MANILA, PHILIPPINES - East Asia is expected to experience a moderate slowdown in economic growth this year with the external environment turning somewhat less favorable and oil prices reaching record levels, according to an ADB report released today.
Current forecasts for East Asia - defined as the 10 ASEAN member countries, the People's Republic of China (PRC) and the Republic of Korea - see average 2005 GDP growth of 6.8%, down from 7.6% in 2004, according to the Asia Economic Monitor (AEM).
Excluding the PRC, East Asia is expected to post average growth of 4.4%, compared with 2004 growth of 5.5%.
The PRC recorded GDP growth of 9.4% in the first quarter of 2005, and 9.5% in the second quarter. A gradual softening of fixed investment, already underway, and somewhat diminished export prospects are expected to slow growth in the coming quarters, according to the AEM. GDP growth for 2005 is forecast at 8.9%, down from 9.5% in 2004.
Singapore is likely to be among the economies hardest hit by the deteriorating external environment. Singapore's highly open economy will be adversely affected by weaker export prospects and slower export growth may affect consumer and business sentiments, thus affecting domestic demand, the AEM states. The economy is expected to grow 3.7% in 2005, down from 8.4% in 2004.
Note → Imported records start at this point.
Tl 8.896 9.575 20.991
Te 7.76 17.223 22.208

A (201) slab (12 As, 36 Te and 36 Tl atoms), relaxed in r2SCAN+rVV10 with the first 30 atoms held:
84
Lattice="9.7752 0 0 0 21.8579 0 0 0 27.1206" pbc="T T F"
As 6.891 1.684 11.177
As 2.003 11.431 11.572
Tl 5.428 8.502 11.743
Te 1.038 13.83 12.095
Tl 7.911 12.281 12.152
Tl 9.235 20.397 12.226
Te 5.392 17.169 12.376
Te 3.85 3.803 12.546
Te 2.28 7.589 12.454
Te 4.383 11.54 12.705
Tl 8.779 7.407 12.913
As 7.772 16.196 12.969
Tl 0.996 1.74 13.317
Tl 1.865 17.17 13.301
Te 2.608 20.375 13.383
Te 7.495 1.483 13.738
Tl 6.752 4.687 13.819
Tl 5.884 20.118 13.804
As 2.884 5.662 14.152
Tl 3.891 14.451 14.208
Te 9.271 10.318 14.415
Te 8.737 18.055 14.574
Te 0.504 4.689 14.745
Te 7.168 14.268 14.666
Tl 4.348 1.461 14.895
Te 5.925 8.028 15.025
Tl 3.023 9.577 14.969
Tl 0.54 13.356 15.378
As 6.891 10.427 15.549
As 2.003 20.174 15.943
Tl 5.283 21.493 7.534
Te 1.044 4.961 7.717
As 1.805 2.543 7.82
Tl 7.807 3.613 7.817
Tl 8.913 11.751 7.952
Te 5.224 8.354 8.121
Te 4.322 2.672 8.256
Te 3.719 16.891 8.269
Te 2.304 20.712 8.288
Tl 8.795 20.278 8.469
As 7.603 7.525 8.651
Te 2.367 11.653 8.992
Tl 0.796 14.946 8.974
Tl 1.754 8.367 9.159
Te 7.383 14.278 9.41
Tl 6.715 17.395 9.357
Tl 5.622 11.32 9.514
Tl 3.925 5.639 9.686
Te 9.268 1.516 9.915
As 2.849 18.708 9.889
Te 7.152 5.522 10.345
Te 8.604 9.412 10.261
Te 0.346 17.881 10.363
Tl 4.349 14.575 10.519
Tl 3.156 0.787 10.742
Te 6.107 21.062 10.659
Tl 0.536 4.553 10.967
Tl 5.424 17.305 16.153
Tl 8.044 21.071 16.378
Te 1.22 0.796 16.461
Tl 9.237 7.283 16.602
Te 5.234 3.977 16.758
Te 2.265 16.336 16.775
Te 3.716 12.446 16.86
As 7.736 3.15 17.231
Te 4.381 20.342 17.205
Tl 8.813 16.219 17.434
Tl 0.734 10.538 17.606
Te 2.495 7.58 17.711
Tl 1.827 4.463 17.763
Tl 6.642 13.491 17.962
Tl 5.684 6.912 18.146
Te 7.255 10.205 18.129
As 2.715 14.333 18.47
Tl 3.907 1.58 18.652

These forecasts are subject to risks from further increases in oil prices and a disorderly adjustment of the global payments imbalance, the report notes.
"We now face a backdrop of moderately slowing growth, a gradual buildup of inflationary pressures, and a tightening of US monetary policy," says Pradumna B. Rana, Senior Director of ADB's Office of Regional Economic Integration (OREI). "The key challenge for East Asia is to calibrate fiscal, monetary, and exchange rate policies while at the same time pursuing structural reforms to strengthen domestic demand."
The AEM, produced by OREI, cites the loss of economic momentum in major industrial markets and softness in the information technology cycle as the main reasons for the worsening external economic environment.
Exports grew at a slower rate in the first half of this year in all East Asia's larger economies except the PRC, continuing the trend since the middle of 2004, the AEM notes. Coupled with higher oil prices and a general bias toward tighter macroeconomic policies, the result has been slower growth in domestic demand in most East Asian economies.
East Asian stock markets in general held up well in the first half, while currencies remained stable or depreciated against the US dollar.
AEM welcomes the recent shift by the PRC and Malaysia from a pegged exchange rate against the US dollar to a managed float against a basket of currencies, suggesting the moves marked initial steps toward fostering greater exchange rate flexibility within the region.
In general, progress in financial and corporate reforms continues to improve the health and robustness of financial sectors in the region.
AEM analyzes East Asia's economic growth, financial and corporate sector restructuring, and emerging policy issues. Forecasts are based on figures provided by Consensus Economics. AEM is available on OREI's Asia Regional Information Center (ARIC) website.